= Exercise 1 =
Decide whether each of these statements agrees with the source extract on permutation-free MMD tests, answering yes or no and quoting the deciding words exactly: (a) the null distribution of the canonical unbiased estimator is a finite sum of weighted chi-squareds; (b) each permutation in the classical procedure costs $O(n^2)$ operations; (c) the kernel $k$ is positive-definite.
= Exercise 2 =
Give the date on which the source extract on permutation-free MMD tests says it was updated.

= Source extract =

===============

Permutation-Free MMD Test

Updated 24 October 2025

Permutation-free MMD tests are kernel-based methods that calibrate statistical tests without relying on computationally expensive permutation or resampling procedures.
Key methodologies include martingale reparameterization, sample splitting, and Laplace transform techniques that secure asymptotically normal test statistics.
These tests achieve finite-sample error control and demonstrate scalability and robustness for high-dimensional and structured data applications.

A permutation-free Maximum Mean Discrepancy (MMD) test refers to a class of kernel-based two-sample or goodness-of-fit procedures wherein the calibration of the test statistic, or the determination of its significance threshold, is achieved without reliance on computationally intensive permutation or resampling procedures. Such methods address critical limitations of classical MMD-based testing—specifically, the need for eigenvalue decompositions, asymptotic invalidity in high dimensions, or the impracticality of repeated quadratic-time computation—by developing strategies that yield tractable, theoretically justified, and easily calibrated test statistics. This article details the foundational principles, methodologies, theoretical guarantees, algorithmic advances, and practical implications of permutation-free MMD testing in various high-dimensional and structured-data settings.

1. Formal Relationship with Classical MMD-Based Testing

Let $P$ and $Q$ be Borel probability measures on a measurable domain $\mathcal{X}$ , and let $k : \mathcal{X} \times \mathcal{X} \rightarrow \mathbb{R}$ be a positive-definite kernel inducing an RKHS $\mathcal{H}(k)$ . The classical Maximum Mean Discrepancy (MMD) between $P$ and $Q$ is defined as

$\mathrm{MMD}(P, Q)^2 = \|\mu_P - \mu_Q\|_\mathcal{H}^2,$

where $\mu_P$ is the kernel mean embedding $\mu_P = \mathbb{E}_{X \sim P} k(X, \cdot)$ . The canonical unbiased estimator is a U-statistic, quadratic in the data, whose null distribution (under $P = Q$ ) is a degenerate, infinite sum of weighted chi-squareds.

Classically, to obtain a level- $\alpha$ test, the (1– $\alpha$ )-quantile of the empirical null of the test statistic, estimated via permutation/randomization or via bootstrap calibration, is used. This procedure is computationally expensive (each permutation costs $O(n^2)$ operations), and the intractable null makes analytic or asymptotic thresholds impractical in nontrivial settings.

Permutation-free MMD tests retain the favorable theoretical and robustness properties of MMD-based procedures while replacing permutation-based calibration with alternate mechanisms—such as analytic normal approximations, innovative direct simulation strategies, sample splitting, or statistic regularization—that open the methodology to scalable and interpretable applications in high-dimensional and structured data regimes.

===============

= Available data =
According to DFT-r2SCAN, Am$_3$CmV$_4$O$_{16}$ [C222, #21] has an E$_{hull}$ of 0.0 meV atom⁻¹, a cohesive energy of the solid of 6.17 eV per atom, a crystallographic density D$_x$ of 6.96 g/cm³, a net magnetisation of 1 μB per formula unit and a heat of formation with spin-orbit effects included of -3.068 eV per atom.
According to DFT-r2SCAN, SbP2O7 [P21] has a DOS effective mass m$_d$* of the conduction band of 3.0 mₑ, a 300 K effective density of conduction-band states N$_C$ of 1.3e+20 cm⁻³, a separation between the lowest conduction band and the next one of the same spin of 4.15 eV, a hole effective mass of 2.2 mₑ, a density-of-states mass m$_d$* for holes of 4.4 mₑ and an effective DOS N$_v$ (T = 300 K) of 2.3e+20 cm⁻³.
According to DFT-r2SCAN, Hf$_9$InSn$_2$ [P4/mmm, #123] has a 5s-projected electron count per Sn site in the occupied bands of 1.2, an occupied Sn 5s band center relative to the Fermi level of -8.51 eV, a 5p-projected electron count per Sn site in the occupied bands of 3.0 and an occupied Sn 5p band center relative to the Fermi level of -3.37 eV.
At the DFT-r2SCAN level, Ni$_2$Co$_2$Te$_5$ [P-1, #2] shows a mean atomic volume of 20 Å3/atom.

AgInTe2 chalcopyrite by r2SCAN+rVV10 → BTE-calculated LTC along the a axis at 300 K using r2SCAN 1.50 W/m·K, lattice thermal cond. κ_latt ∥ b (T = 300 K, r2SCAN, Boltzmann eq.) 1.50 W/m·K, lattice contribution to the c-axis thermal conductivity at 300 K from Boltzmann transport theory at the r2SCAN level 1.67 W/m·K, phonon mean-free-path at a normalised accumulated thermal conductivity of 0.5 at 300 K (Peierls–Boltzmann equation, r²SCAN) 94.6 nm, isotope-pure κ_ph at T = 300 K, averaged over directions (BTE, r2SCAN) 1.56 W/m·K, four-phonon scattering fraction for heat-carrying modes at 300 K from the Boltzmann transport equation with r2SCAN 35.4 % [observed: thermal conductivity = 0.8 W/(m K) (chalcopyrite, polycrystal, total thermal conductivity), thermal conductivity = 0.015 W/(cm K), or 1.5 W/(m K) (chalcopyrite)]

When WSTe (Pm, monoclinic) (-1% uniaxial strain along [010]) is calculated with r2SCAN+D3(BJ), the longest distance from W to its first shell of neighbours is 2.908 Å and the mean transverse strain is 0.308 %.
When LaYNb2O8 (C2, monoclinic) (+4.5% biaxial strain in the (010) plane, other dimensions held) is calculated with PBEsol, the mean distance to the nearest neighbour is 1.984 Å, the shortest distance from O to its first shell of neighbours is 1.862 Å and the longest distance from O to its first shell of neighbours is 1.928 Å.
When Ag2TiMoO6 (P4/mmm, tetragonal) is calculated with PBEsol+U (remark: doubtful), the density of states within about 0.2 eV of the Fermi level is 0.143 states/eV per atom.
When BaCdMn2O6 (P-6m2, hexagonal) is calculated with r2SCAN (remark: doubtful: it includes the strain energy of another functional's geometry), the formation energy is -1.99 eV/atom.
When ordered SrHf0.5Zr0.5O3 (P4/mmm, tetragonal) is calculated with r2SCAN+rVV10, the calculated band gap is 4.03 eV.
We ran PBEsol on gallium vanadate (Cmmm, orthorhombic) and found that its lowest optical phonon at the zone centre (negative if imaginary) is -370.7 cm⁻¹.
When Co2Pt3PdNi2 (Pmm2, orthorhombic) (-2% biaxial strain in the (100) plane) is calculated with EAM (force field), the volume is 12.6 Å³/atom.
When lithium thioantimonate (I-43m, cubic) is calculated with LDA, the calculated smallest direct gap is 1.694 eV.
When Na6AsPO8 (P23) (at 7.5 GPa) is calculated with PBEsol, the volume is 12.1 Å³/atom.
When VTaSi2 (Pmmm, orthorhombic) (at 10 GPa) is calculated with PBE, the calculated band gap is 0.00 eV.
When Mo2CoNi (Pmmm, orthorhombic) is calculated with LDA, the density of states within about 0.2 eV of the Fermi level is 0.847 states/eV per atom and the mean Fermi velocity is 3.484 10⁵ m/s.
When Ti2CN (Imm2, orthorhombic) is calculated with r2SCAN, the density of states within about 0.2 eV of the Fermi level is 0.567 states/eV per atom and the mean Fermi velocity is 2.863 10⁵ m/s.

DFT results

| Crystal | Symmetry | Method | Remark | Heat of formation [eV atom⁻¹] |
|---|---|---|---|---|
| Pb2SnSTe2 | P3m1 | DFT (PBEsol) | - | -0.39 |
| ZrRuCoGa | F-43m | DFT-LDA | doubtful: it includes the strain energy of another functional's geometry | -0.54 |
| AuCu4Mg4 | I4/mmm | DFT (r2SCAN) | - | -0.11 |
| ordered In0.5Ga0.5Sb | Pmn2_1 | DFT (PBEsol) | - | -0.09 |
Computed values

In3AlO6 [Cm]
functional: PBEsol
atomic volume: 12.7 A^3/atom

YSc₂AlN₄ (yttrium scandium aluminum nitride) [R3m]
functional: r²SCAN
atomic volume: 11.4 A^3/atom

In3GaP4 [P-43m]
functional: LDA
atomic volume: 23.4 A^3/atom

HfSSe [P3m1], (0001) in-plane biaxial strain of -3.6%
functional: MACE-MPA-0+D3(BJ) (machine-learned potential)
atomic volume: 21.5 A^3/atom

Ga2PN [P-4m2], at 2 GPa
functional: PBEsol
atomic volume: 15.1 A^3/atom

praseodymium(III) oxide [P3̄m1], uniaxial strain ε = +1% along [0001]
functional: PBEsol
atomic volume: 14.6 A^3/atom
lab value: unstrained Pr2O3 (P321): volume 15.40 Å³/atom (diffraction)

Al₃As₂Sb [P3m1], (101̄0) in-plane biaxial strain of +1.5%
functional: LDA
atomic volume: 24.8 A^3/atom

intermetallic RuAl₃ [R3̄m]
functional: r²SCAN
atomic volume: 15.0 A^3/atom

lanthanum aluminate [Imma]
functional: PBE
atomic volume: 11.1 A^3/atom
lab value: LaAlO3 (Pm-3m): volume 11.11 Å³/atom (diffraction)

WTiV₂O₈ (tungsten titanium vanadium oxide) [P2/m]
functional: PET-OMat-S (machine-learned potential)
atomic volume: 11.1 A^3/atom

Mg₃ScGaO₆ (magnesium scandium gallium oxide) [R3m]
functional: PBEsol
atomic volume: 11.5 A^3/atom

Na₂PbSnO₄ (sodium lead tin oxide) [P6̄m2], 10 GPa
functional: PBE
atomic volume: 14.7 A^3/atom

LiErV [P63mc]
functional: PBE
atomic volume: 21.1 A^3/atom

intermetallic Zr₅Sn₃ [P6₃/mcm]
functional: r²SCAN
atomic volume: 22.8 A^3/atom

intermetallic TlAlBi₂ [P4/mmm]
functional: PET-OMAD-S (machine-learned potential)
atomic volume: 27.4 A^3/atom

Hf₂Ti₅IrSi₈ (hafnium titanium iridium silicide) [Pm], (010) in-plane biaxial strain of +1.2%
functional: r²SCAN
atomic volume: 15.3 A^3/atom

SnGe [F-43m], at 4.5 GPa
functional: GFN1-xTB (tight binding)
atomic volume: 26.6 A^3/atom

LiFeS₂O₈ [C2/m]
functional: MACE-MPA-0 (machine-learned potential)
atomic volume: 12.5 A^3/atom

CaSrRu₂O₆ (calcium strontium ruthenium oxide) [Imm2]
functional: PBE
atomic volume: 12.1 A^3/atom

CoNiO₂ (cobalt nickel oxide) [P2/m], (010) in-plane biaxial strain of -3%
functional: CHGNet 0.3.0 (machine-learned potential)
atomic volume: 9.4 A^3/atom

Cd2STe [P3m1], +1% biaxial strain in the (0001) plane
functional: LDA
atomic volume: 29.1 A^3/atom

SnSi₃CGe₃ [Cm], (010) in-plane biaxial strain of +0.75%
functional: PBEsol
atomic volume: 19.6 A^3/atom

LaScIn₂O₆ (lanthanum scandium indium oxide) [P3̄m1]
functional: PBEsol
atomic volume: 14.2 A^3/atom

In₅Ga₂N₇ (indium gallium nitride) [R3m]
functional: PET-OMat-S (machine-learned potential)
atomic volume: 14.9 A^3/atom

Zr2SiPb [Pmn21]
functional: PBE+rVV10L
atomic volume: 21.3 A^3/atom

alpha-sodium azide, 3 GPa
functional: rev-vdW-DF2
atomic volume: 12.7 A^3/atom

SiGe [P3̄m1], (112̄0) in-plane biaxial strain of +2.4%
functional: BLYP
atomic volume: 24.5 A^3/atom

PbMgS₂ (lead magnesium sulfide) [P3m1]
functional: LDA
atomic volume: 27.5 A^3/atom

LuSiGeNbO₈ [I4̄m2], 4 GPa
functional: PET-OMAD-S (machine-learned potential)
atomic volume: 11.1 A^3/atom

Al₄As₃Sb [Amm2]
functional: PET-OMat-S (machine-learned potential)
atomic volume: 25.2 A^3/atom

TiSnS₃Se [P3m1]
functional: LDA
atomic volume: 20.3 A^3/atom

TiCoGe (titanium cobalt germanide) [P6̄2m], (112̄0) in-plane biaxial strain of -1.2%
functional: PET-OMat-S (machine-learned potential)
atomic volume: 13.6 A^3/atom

===============

= Problem solution 1 =
(a) No: "a degenerate, infinite sum of weighted chi-squareds"
(b) Yes: "each permutation costs $O(n^2)$ operations"
(c) Yes: "be a positive-definite kernel"

= Problem solution 2 =
24 October 2025